His death led to the Matthew Shepard and James Byrd, Jr., Hate Crimes Prevention Act in 2009, which provides funding and assistance to state, local and tribal jurisdictions to help investigate and prosecute hate crimes more effectively.

The oratorio “Considering Matthew Shepard” uses a variety of musical styles ranging from country to gospel to convey who Shepard was, and how his death left a lasting impact.

When Choral Artistry (formerly Symphonic Chorale of Southwest Florida) selected “Considering Matthew Shepard” as part of their seasonal repertoire, those involved couldn't anticipate what the political climate in Florida would be like today, particularly with the so-called ‘Don’t Say Gay’ Bill signed in March by Governor DeSantis.

“That, I think, has made everyone even more determined to tell the story in a really passionate way,” Dr. Trent Brown, the director of the oratorio, said.

Dr. Brown was either in college or just graduating when Shepard’s story hit the media.

“I remember the way that it especially impacted, you know, friends of mine who were gay. [They] would remark that ‘that could have been me,’” he said.

Many of the singers in the choir weren’t born yet when Shepard died, according to Brown. For most of them, this is their first time hearing his story.

“As painful as the story is, it’s important to keep telling it and to remember the good that has come,” Dr. Brown said. “There were people laughing, people crying, people doing both at the same time. It was really remarkable to give that space to the audience to have that experience.”

Aaron Levine, a chorus member in the oratorio, said performing “Considering Matthew Shepard” was impactful to him as he has many friends who identify as LGBTQ2+. He said the oratorio speaks to those who identify within that group.

“It's a force for hope and understanding for those who are like Matthew. And I think of course that's super important, but to express that through music and song, it elevates it to a whole other level of understanding,” Levine said. “We can all understand music and therefore we can all understand what this is about.”

Valerie Rumph, who attended the oratorio, wept during the performance. Her emotions swelled through the story, and the music led to her saying it was a powerful show to see.

“I always hope that we’re going to live in a better world where things like [Shepard’s death] don’t happen anymore,” Rumph said. “20 years later, I’m still not sure we’re there yet, but I’m hopeful that we’ll get there.”
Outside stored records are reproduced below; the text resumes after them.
Formula & Space group & Case & Theory & Remark & Result \\
\hline
BaPd$_2$P$_2$ & P4/mmm, #123 & - & HSE06 hybrid DFT & - & calculated electronic band gap 0.00 eV \\
LaMoN$_3$ & Ama2, #40 & - & WC & doubtful: it includes the strain energy of another functional's geometry & E$_{form}$ -0.97 eV atom⁻¹ \\
InB$_3$Sb$_2$As$_2$ & R3m, #160 & - & r2SCAN meta-GGA & - & mean density of states in a window of roughly ±0.2 eV centred on E$_F$ 0.113 states/eV per atom \\
Hf$_2$TiRh$_9$ & P$\bar{3}$m1, #164 & - & r2SCAN meta-GGA & - & ρ$_{calc}$ 12.56 g/cm³; ⟨d$_{NN}$⟩ 2.716 angstrom; lattice parameter a 5.497 angstrom; cell length c 6.725 angstrom; mean distance between the hafnium site and the 12 closest atoms 2.759 angstrom \\
Ag2CdSnSTe3 & Cm & -3% uniaxial strain along [010], other dimensions held & DFT (PBEsol) & - & lowest zone-center optical phonon frequency (negative if imaginary) 22.77 1/cm \\
ordered Sr$_2$MgSb$_{1.5}$As$_{0.5}$ & Cm, #8 & - & r2SCAN+rVV10 & - & m$_e$* 0.33 m_0 \\
BaMn$_2$As$_2$O & P4/mmm, #123 & - & HSE06 hybrid DFT & - & magnetization M 0.00 μB per atom \\
SnGe3Se2Te2 & Cm & - & r2SCAN meta-GGA & - & E$_{form}$ -0.15 eV atom⁻¹ \\
MnFe2Ru & I4/mmm & - & MACE-MPA-0 (machine-learned potential) & without LO-TO splitting & highest Γ-point phonon frequency 191 1/cm \\
In$_2$Ga$_2$BAs$_5$ & I$\bar{4}$m2, #119 & ε = +4.5% along [110], all other strain components zero & GFN1-xTB (tight binding) & - & strain-induced change in total energy 11.88 meV/atom; tension-positive uniaxial stress 3.751 GPa \\
trigonal AlInWO6 & P312 & - & LAK & - & E$_{form}$ -2.44 eV atom⁻¹ \\
RuAl3 & Cmcm & - & r2SCAN+SOC & - & mean density of states in a window of roughly ±0.2 eV centred on E$_F$ 0.337 states/eV per atom \\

First-principles data

* B6 Nb1 Ti2 [R-3m, No. 166]: PBE (remark: doubtful: it includes the strain energy of another functional's geometry) ΔH_mix relative to TiB2 (P6/mmm) and NbB2 (P6/mmm) -16.65 meV atom⁻¹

{"formula": "CrBr2", "sg": "C2/m", "xc": "HSE06", "theoretical band gap [eV]": 2.91}
{"formula": "monoclinic KAlSi₂O₆", "sg": "P2₁", "xc": "r2SCAN", "density [g/cm³]": 2.42, "energy above competing phases [meV/atom]": 45, "cohesive energy [eV/atom]": 6.08, "measured": "KAlSi2O6 (leucite, I41/a): cohesive energy 5.7718 eV per atom (atomization enthalpy at 298 K, thermochemical enthalpies); KAlSi2O6 (leucite, tetragonal, I41/a): density 2.47 g/cm³"}
{"formula": "nantokite (CuCl)", "xc": "r²SCAN+rVV10", "hole mass in the heaviest direction [mₑ]": 1.67, "holes' distance to the next band at their edge [eV]": 0.00, "electrons' least distance to the next band, among the states near their edge [eV]": 5.00, "holes' least distance to the next band, among the states near their edge [eV]": 0.00, "measured": "hole mass 2.01 m_e (from emission band temperature shift, exciton-electron collision emission)"}
{"formula": "orthorhombic AgTaS₃", "sg": "Cmcm", "xc": "HSE06", "theoretical band gap [eV]": 0.30}
{"formula": "tetragonal YbRh₂P₂", "sg": "I4/mmm", "xc": "phonons alone in PBEsol, at 300 K", "mean free path of electrons at 300 K [nm]": 8.1}
{"formula": "rhombohedral Li₃AuTe₂", "sg": "R3̄c", "xc": "HSE06", "theoretical least direct gap [eV]": 2.66}
{"formula": "trigonal ScZn₂Ga₃", "sg": "P3̄m1", "xc": "r2SCAN", "width of the hyperbolic range of photon energy [eV]": 0.00, "chroma C*": 1, "lightness L*": 89, "redness a*": 0.00, "yellowness b*": 1, "least plasma energy over polarisations [eV]": 4.01}
{"formula": "trigonal In₂Te", "sg": "P3̄m1", "xc": "PBEsol with the coupling to phonons", "Sommerfeld coefficient γ [mJ/(mol K²)]": 3.66}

Patricia Rice is the president of the Choral Artistry Board of Directors. She said Matthew Shepard’s death brought much attention to brutalities and hate crimes against the LGBTQ2+ community. However, it took 11 years after Shepard’s death for the federal definition of a hate crime to include crimes against people due to sexual orientation or gender identity, through the Matthew Shepard and James Byrd, Jr. Hate Crimes Prevention Act of 2009.

While the federal definition of a hate crime now protects those who identify as LGBTQ2+, several states do not have federal hate crime laws included in their state laws, according to the United States Department of Justice. This includes Wyoming, where Shepard was killed.

Rice said she believes it’s important for people to not only be aware of Shepard’s story, but what his story means in the midst of conflict and divisiveness.

“There is a way to find healing, and hope, and love, and unity, and to break down the sound of divisiveness and tearing each other apart,” Rice said. “It gets us nowhere. how we succeed is remembering to love each other and to find healing with each other.”